The Ode Less Travelled
Speaking of Stephen Fry… I will take this opportunity to push his book The Ode Less Travelled. We have several copies in the bookroom that deserve to be read. To entice you further here is a little more information.
Stephen Fry’s The Ode Less Travelled provides us with a witty and entertaining guide to the mysteries of writing poetry. His book will give everybody the tools to write poetry; covering the full spectrum of the different poetic forms, structures and techniques. According to Stephen, it will make writing poetry fun, easy, satisfying, fulfilling and delightful.
From the Inside Flap
Stephen Fry believes that if you can speak and read English you can write poetry. But it is no fun if you don’t know where to start or have been led to believe that Anything Goes.
Stephen, who has long written poems, and indeed has written long poems, for his own private pleasure, invites you to discover the incomparable delights of metre, rhyme and verse forms.

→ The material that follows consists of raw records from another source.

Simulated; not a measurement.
{"formula": "CoRh2", "space_group": "P-3m1", "property": "relaxed structure and formation energy", "method": {"name": "r²SCAN", "program": "dft", "known_error": "On magnetic metals in our tests, it missed measured formation enthalpies by 0.08 eV per atom and volumes by 2% on average. Its competing phases and elements may have used any of our builds. Put on one zero, their energies agreed within 0.13 meV per atom in nine of ten, but about one magnetic run in fifty ended in another state."}, "notes": ["A learned potential took the relaxation's first steps, and DFT finished it. No distortion of lower symmetry was looked for, except any that an order of spins or orbitals brings, so the crystal may be unstable against one.", "The hull is built from a list of measured and predicted phases of these elements, in the same method. Most of those were relaxed by a learned potential and then loosely by DFT, which in a few left the potential's cell as it was.", "In our tests the cohesive energies of 22 transition metals missed by 0.4 eV per atom on average, and a compound carries its elements' errors in proportion.", "The states at the Fermi level are averaged over about 0.1 eV.", "The formation energy is relative to ferromagnetic fcc Co (lower in r²SCAN than its usual form) and fcc Rh.", "Our list of phases has no other structure of this formula, so none was compared.", "r²SCAN puts the magnetic metals Cr, Fe and Co too low in energy beside many of their compounds, so one that has been made can seem unstable, most of all where that element is among its competing phases. In our tests, the formation energies of CoSb, Co₂P, Zr₂Co, HfCo₂, FeGe, FeSi and Cr₃Si lay about 0.1 to 0.2 eV per atom above measured ones, but those of Pt's alloys with Cr or Fe (CrPt₃, FePt, FePt₃ and Fe₃Pt) lay about as far below.", "r²SCAN can give a metal moments that are too large, or that the real one lacks, and can choose the wrong order."], "values": {"formation_energy_eV_per_atom": 0.037, "energy_above_hull_meV_per_atom": 55, "cohesive_energy_eV_per_atom": 5.17, "band_gap_eV": 0.0, "states_at_fermi_level_per_eV_per_atom": 1.18, "unenhanced_sommerfeld_coefficient_mJ_per_K2_per_mol_of_atoms": 2.78, "density_g_per_cm3": 11.29, "volume_Å3_per_atom": 12.98, "magnetic_order": "antiferromagnetic", "kind_of_order_is_decided_in_this_method": true, "net_moment_μB_per_formula_unit": 0.0, "dimensions_of_bonding": 3, "is_polar": false, "nearest_neighbours_Å": {"Co–Rh": 2.56}, "neighbours": {"Co": "6 Rh at 2.56 Å and 6 Co at 2.65 Å [cuboctahedron]", "Rh": "3 Co at 2.56 Å and 9 Rh (6 at 2.65 and 3 at 2.75 Å) [cuboctahedron]"}, "lowest_mixture_of_other_formulas": [{"formula": "Co7Rh6", "space_group": "R-3m", "share_of_atoms": 0.619, "formation_energy_eV_per_atom": -0.029, "structure_is_from": "our own calculations"}, {"formula": "Rh", "share_of_atoms": 0.381}], "energy_above_that_mixture_meV_per_atom": 55}, "structure": {"cell": {"a": 2.651, "c": 6.399}, "sites": [["Co", "1a", 0, 0, 0], ["Rh", "2d", "1/3", "2/3", 0.3214]], "relaxed_in": "r²SCAN", "before_relaxation": {"source": "a calculated one from the Alexandria database", "space_group": "P-3m1", "cell": {"a": 2.672, "c": 6.444}, "sites": [["Co", "1a", 0, 0, 0], ["Rh", "2d", "1/3", "2/3", 0.3225]]}}, "run_times": {"relaxation_and_ground_state": ["The learned potential PET-OMat, first guess at the structure, which DFT may not use (3 atoms): 7 s on 4 vCPUs (AMD EPYC).", "r²SCAN single point, 12 runs: from 5 s (3 atoms, 243 k-points, spin-polarised) to 34 s (6 atoms, 576 k-points, spin-polarised, light settings) on 4 vCPUs (Intel Xeon), summing to 2.6 min.", "r²SCAN single point, 3 runs (12 atoms, 288 k-points, spin-polarised, light settings): 13 to 16 s each on 16 vCPUs (Intel Xeon), summing to 44 s.", "r²SCAN relaxation (3 atoms, 1,125 k-points, spin-polarised, 6 steps): 23 s on 4 vCPUs (Intel Xeon).", "r²SCAN relaxation, 3 runs (spin-polarised): from 6 s (6 atoms, 576 k-points, 5 steps) to 30 s (12 atoms, 240 k-points, 6 steps) on 16 vCPUs (Intel Xeon), summing to 65 s.", "r²SCAN single point with band energies (6 atoms, 1,444 k-points, bands at 308 k-points, spin-polarised): 16 s on 16 vCPUs (Intel Xeon).", "Together these used 46 vCPU-minutes."]}}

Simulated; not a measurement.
{"formula": "Ti3V2B6", "space_group": "Cmmm", "property": "relaxed structure and formation energy", "method": {"name": "r²SCAN", "program": "dft", "known_error": "On alloys and other crystals with few anions or none in our tests, it missed measured formation enthalpies by 0.05 eV per atom and volumes by 1.5% on average. Its competing phases and elements may have used any of our builds. Put on one zero, their energies agreed within 0.13 meV per atom in nine of ten, but about one magnetic run in fifty ended in another state."}, "notes": ["A learned potential took the relaxation's first steps, and DFT finished it. No distortion of lower symmetry was looked for, except any that an order of spins or orbitals brings, so the crystal may be unstable against one.", "The hull is built from a list of measured and predicted phases of these elements, in the same method. Most of those were relaxed by a learned potential and then loosely by DFT, which in a few left the potential's cell as it was.", "In our tests the cohesive energies of 22 transition metals missed by 0.4 eV per atom on average, and a compound carries its elements' errors in proportion.", "The states at the Fermi level are averaged over about 0.1 eV.", "A label such as Ti1 counts that element's sites, in the structure's order.", "The formation energy is relative to ω-Ti (lower in r²SCAN than its usual form), bcc V and α-rhombohedral B.", "Our list of phases has no other structure of this formula, so none was compared."], "structure": {"cell": {"a": 3.008, "b": 21.74, "c": 3.162}, "sites": [["Ti", "2a", 0, 0, 0], ["Ti", "4i", 0, 0.3821, 0], ["V", "4j", 0, 0.1966, 0.5], ["B", "4i", 0, 0.2728, 0], ["B", "4j", 0, 0.0833, 0.5], ["B", "4j", 0, 0.4595, 0.5]], "relaxed_in": "r²SCAN", "before_relaxation": {"source": "a calculated one from the Open Quantum Materials Database", "space_group": "Cmmm", "cell": {"a": 3.01, "b": 21.781, "c": 3.163}, "sites": [["Ti", "2a", 0, 0, 0], ["Ti", "4i", 0, 0.3818, 0], ["V", "4j", 0, 0.1962, 0.5], ["B", "4i", 0, 0.2725, 0], ["B", "4j", 0, 0.083, 0.5], ["B", "4j", 0, 0.4595, 0.5]]}}, "values": {"formation_energy_eV_per_atom": -0.955, "energy_above_hull_meV_per_atom": 11, "cohesive_energy_eV_per_atom": 6.46, "band_gap_eV": 0.0, "states_at_fermi_level_per_eV_per_atom": 0.4, "unenhanced_sommerfeld_coefficient_mJ_per_K2_per_mol_of_atoms": 0.94, "density_g_per_cm3": 4.98, "volume_Å3_per_atom": 9.4, "magnetic_order": "none", "dimensions_of_bonding": 3, "is_polar": false, "nearest_neighbours_Å": {"B–B": 1.76, "V–B": 2.28, "Ti–B": 2.31}, "neighbours": {"Ti1": "12 B (8 at 2.35 and 4 at 2.40 Å) and 8 Ti (4 at 2.97, 2 at 3.01 and 2 at 3.16 Å)", "Ti2": "7 B (6 at 2.31 and 1 at 2.38 Å), 4 V at 2.77 Å and 6 Ti (2 at 2.97, 2 at 3.01 and 2 at 3.16 Å)", "V": "7 B (4 at 2.28, 2 at 2.29 and 1 at 2.46 Å), 6 V (2 at 2.77, 2 at 3.01 and 2 at 3.16 Å) and 4 Ti at 2.77 Å", "B1": "2 B at 1.80 Å (113° apart), 6 V (4 at 2.28 and 2 at 2.29 Å) and 1 Ti at 2.38 Å", "B2": "2 B at 1.77 Å (117° apart), 6 Ti (4 at 2.31 and 2 at 2.40 Å) and 1 V at 2.46 Å", "B3": "3 B (1 at 1.76 and 2 at 1.77 Å) and 6 Ti (2 at 2.31 and 4 at 2.35 Å)"}, "lowest_mixture_of_other_formulas": [{"formula": "Ti3B4", "space_group": "Immm", "share_of_atoms": 0.424, "formation_energy_eV_per_atom": -0.993, "structure_is_from": "the Materials Project"}, {"formula": "V3B2", "space_group": "P4/mbm", "share_of_atoms": 0.303, "formation_energy_eV_per_atom": -0.796, "structure_is_from": "the Materials Project"}, {"formula": "TiB2", "space_group": "P6/mmm", "share_of_atoms": 0.273, "formation_energy_eV_per_atom": -1.115, "structure_is_from": "the Materials Project"}], "energy_above_that_mixture_meV_per_atom": 11}, "notes_on_the_results": {"notes": ["The relaxed crystal is itself among the listed phases, one from OQMD.", "No lower state came from starting with parallel or opposed spins."]}, "run_times": {"relaxation_and_ground_state": ["The learned potential PET-OMat, first guess at the structure, which DFT may not use (11 atoms): 10 s on 4 vCPUs (AMD EPYC).", "r²SCAN single point, 4 runs (11 atoms): from 10 s (480 k-points, light settings) to 23 s (960 k-points) on 4 vCPUs (AMD EPYC), summing to 58 s.", "r²SCAN single point, 8 runs (spin-polarised, light settings): from 7 s (11 atoms, 495 k-points) to 19 s (22 atoms, 240 k-points) on 16 vCPUs (AMD EPYC), summing to 91 s.", "r²SCAN relaxation (11 atoms, 480 k-points, 6 steps): 11 s on 16 vCPUs (AMD EPYC).", "r²SCAN single point with band energies (11 atoms, 585 k-points, bands at 463 k-points): 10 s on 16 vCPUs (AMD EPYC).", "Together these used 34 vCPU-minutes."]}}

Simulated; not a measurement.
{"material": "amorphous Hf₈₂Mg₁₃La₅ oxide", "family": "amorphous high-κ oxides", "design": {"base": "Hf", "second": "La", "second_percent": 5, "third": "Mg", "third_percent": 13, "fourth": null, "fourth_percent": 0, "nitrogen": 0}, "nominal_atomic_percent": {"Hf": 28.82, "La": 1.76, "Mg": 4.57, "O": 64.85}, "method": "The learned potential PET-MAD-S 1.6 cooled 6 melts of about 101 atoms (starting temperature 4200 to 4500 K) at 93 to 98 K/ps, with its pressure corrected to DFT's, to 45% of their starting temperature, and then to 300 K in a few ps. r²SCAN+rVV10 then relaxed each glass's atoms and volume at 0 K. Springs kept the hot anions from pairing. So fast a quench leaves more disorder than a real glass has, and the composition may really crystallise or unmix. VASP then calculated the cells in r²SCAN+rVV10 at one k-point, without spin. A cell counts as relaxed if no force is over 0.15 eV/Å. A learned potential proposes how the ions follow a strain or a field, and directions in which it slides are pinned. That can leave one cell's modulus a fifth too high. The moduli are Voigt's averages, an upper bound. Neighbours are counted within 1.32 times the cation's usual distance to its three nearest anions, and their means are over the cations. The mean bond length averages each kind of bond's median. The formation energy is from the elements' crystals and molecules, whose runs had their own cutoff and k-meshes, with no correction. The electrons' responses are plain r²SCAN's. The spectrum is of independent electrons on a finer mesh, with the empty bands raised by HSE06's shift. Tauc's line is fitted where α is 30,000 to 200,000 per cm, and no gap is given where it ends well below the cells' lowest transitions. The index is at 633 nm, from ε∞ in a finite field, with that spectrum's dispersion.", "check_against_measurements": {"summary": "Against measurements on dense films and bulk glasses of oxides and oxynitrides, this method's mean error, and its root-mean-square error in a change, were: density 1% low and 5% (45 cases); Young's modulus 18% low and 21% (29 cases); index 1% high and 3% (34 cases); dielectric constant κ 3% low and 37% (76 cases); Tauc gap 13% low and 23% (31 cases, and 1 with no value). Over amorphous materials of all sorts, they were 1% high and 2% for 50 bond lengths, and 1% high and 13% for 53 coordination numbers. No formation energy or thermal conductivity was compared.", "properties": {"density": {"bar": "met", "least_change_taken_as_resolved": "12%"}, "Young's modulus": {"bar": "missed, with an error in a change of 21% (23% among films), against a bar of 11% and 64% for predicting no change", "least_change_taken_as_resolved": "26%"}, "refractive index": {"bar": "missed, with an error in a change of 4.1% among films, against a bar of 3.5% and 19% for predicting no change", "least_change_taken_as_resolved": "7%"}, "dielectric constant κ": {"bar": "missed, with an error in a change of 37% (45% among films), against a bar of 15% and 90% for predicting no change", "least_change_taken_as_resolved": "57%"}, "Tauc gap": {"bar": "missed, with an error in a change of 23%, against a bar of 9% and 39% for predicting no change", "least_change_taken_as_resolved": "26%"}, "mean bond length": {"bar": "missed, with an error in a change of 2.7% among films, against a bar of 2% and 22% for predicting no change", "least_change_taken_as_resolved": "4%"}, "mean coordination number": {"bar": "missed, with an error in a change of 13% (15% among films), against a bar of 10% and 69% for predicting no change", "least_change_taken_as_resolved": "17%"}}}, "density_g_per_cm3": {"mean": 8.799, "standard_error": 0.062, "cells": 6}, "youngs_modulus_gpa": {"mean": 146.419, "standard_error": 6.729, "cells": 6}, "refractive_index": {"mean": 2.057, "standard_error": 0.011, "cells": 4}, "static_dielectric_constant": {"mean": 18.899, "standard_error": 1.052, "cells": 4}, "tauc_gap_ev": {"mean": 5.634, "standard_error": 0.051, "cells": 4}, "mean_coordination": {"mean": 6.23, "standard_error": 0.047, "cells": 6}, "mean_bond_length_angstrom": {"mean": 2.122, "standard_error": 0.005, "cells": 6}, "formation_energy_ev_per_atom": {"mean": -3.67, "standard_error": 0.008, "cells": 6}, "reuss_lower_bound_on_youngs_modulus_gpa": 129.944, "neighbours": {"Hf": {"O": {"number": 6.309, "median_distance_angstrom": 2.102}}, "La": {"O": {"number": 8.1, "median_distance_angstrom": 2.552}}, "Mg": {"O": {"number": 5.071, "median_distance_angstrom": 2.032}}, "O": {"Hf": {"number": 2.809, "median_distance_angstrom": 2.102}, "La": {"number": 0.206, "median_distance_angstrom": 2.552}, "Mg": {"number": 0.361, "median_distance_angstrom": 2.032}}}, "spectrum": {"note": "Near and below the gap it includes the defect states that so fast a quench leaves.", "photon_energy_ev": [4.6, 5.1, 5.6, 6.1, 6.6, 7.1, 7.6, 8.1, 8.6], "epsilon_2": [0.0, 0.0, 0.038, 0.369, 1.413, 3.009, 4.398, 5.19, 5.351]}, "notes_on_the_results": {"remarks": ["HSE06's highest filled and lowest empty levels at Γ, which may be a defect's, lie 5.53, 5.35, 5.29, 5.55 eV apart in the cells. It puts the six levels on each side of the gap 1.11 eV further apart, on average, than r²SCAN does.", "Tauc's line is fitted to the cells' mean r²SCAN spectrum of independent electrons, raised by that much, where α is 30,000 to 200,000 cm⁻¹. α first reaches 10,000 cm⁻¹ at 5.75 eV and 100,000 cm⁻¹ at 6.40 eV.", "The cells' own indices are 2.069, 2.050, 2.030, 2.078, and those cells' mean density is 8.788 g/cm³."]}, "run_times": ["melt and quench on the learned potential PET-MAD-S 1.6 (with VASP's single points, to correct its pressure), 6 runs (100 to 102 atoms): 4,828 to 8,578 s each on 4 vCPUs (AMD EPYC).", "r²SCAN+rVV10 relaxation in VASP, 6 runs (100 to 102 atoms): 298 to 1,239 s each on 16 vCPUs (AMD EPYC, Intel Xeon).", "r²SCAN response to a field in VASP, 4 runs (100 to 102 atoms): 952 to 3,090 s each on 16 vCPUs (AMD EPYC, Intel Xeon).", "r²SCAN+rVV10 force constants in VASP, 4 runs (100 to 102 atoms): 606 to 1,863 s each on 16 vCPUs (AMD EPYC, Intel Xeon).", "r²SCAN+rVV10 elastic constants in VASP, 6 runs (100 to 102 atoms): 975 to 2,040 s each on 16 vCPUs (AMD EPYC, Intel Xeon).", "HSE06 levels in VASP, 4 runs (100 to 102 atoms): 390 to 455 s each on 16 vCPUs (AMD EPYC).", "r²SCAN optical spectrum in VASP, 4 runs (100 to 102 atoms): 601 to 1,026 s each on 16 vCPUs (AMD EPYC, Intel Xeon)."]}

Whether you want to write a Petrarchan sonnet for your lover’s birthday, an epithalamion for your sister’s wedding or a villanelle excoriating the government’s housing policy, The Ode Less Travelled will give you the tools and the confidence to do so. Brimful of enjoyable exercises, witty insights and simple step-by-step advice, The Ode Less Travelled guides the reader towards mastery and confidence in the Mother of the Arts.
From the Back Cover
Example a
Let’s hear it for the Sapphic Ode
An oyster bed of gleaming pearls
A finely wrought poetic mode
Not just for girls.
From Amazon.
David Orr from The New York Times has reviewed the book and I have put a little of it below:
“The Ode Less Travelled” is at once idiosyncratic and thoroughly traditional – it’s filled with quips, quirks and various Fry-isms (sestinas are “a bitch to explain but a joy to make”), yet still manages to be a smart, comprehensive guide to prosody. It’s organized in three main sections – meter, rhyme and form, with exercises suggested for each – and a smaller concluding section in which Fry gives some general thoughts about contemporary British poetry. It also has a practical, good-natured glossary (a choliamb is a “kind of metrical substitution, usually with ternary feet replacing binary. Forget about it.”) The key to the book’s success is its tone, which is joking, occasionally fussy, sometimes distractingly cute, but always approachable. If Fry thinks the meter of a Keats couplet doesn’t work, he’ll tell you so, and he’s more than happy to admit his own effort at a ghazal is “rather a bastardly abortion.” As is to be expected in any book taking on such a complicated subject, there are a few minor errors. For instance, in a discussion of hendecasyllabic (11-syllable) lines, Fry includes Frost’s “And like the flowers beside them, chill and shiver.” (Unlike Fry, Frost is American, and would have pronounced “flower” with two syllables.) But such mistakes are negligible. On the whole, the book is ideal for anyone who’s interested in learning more about poetic forms but doesn’t have an obsessive assistant professor living next door.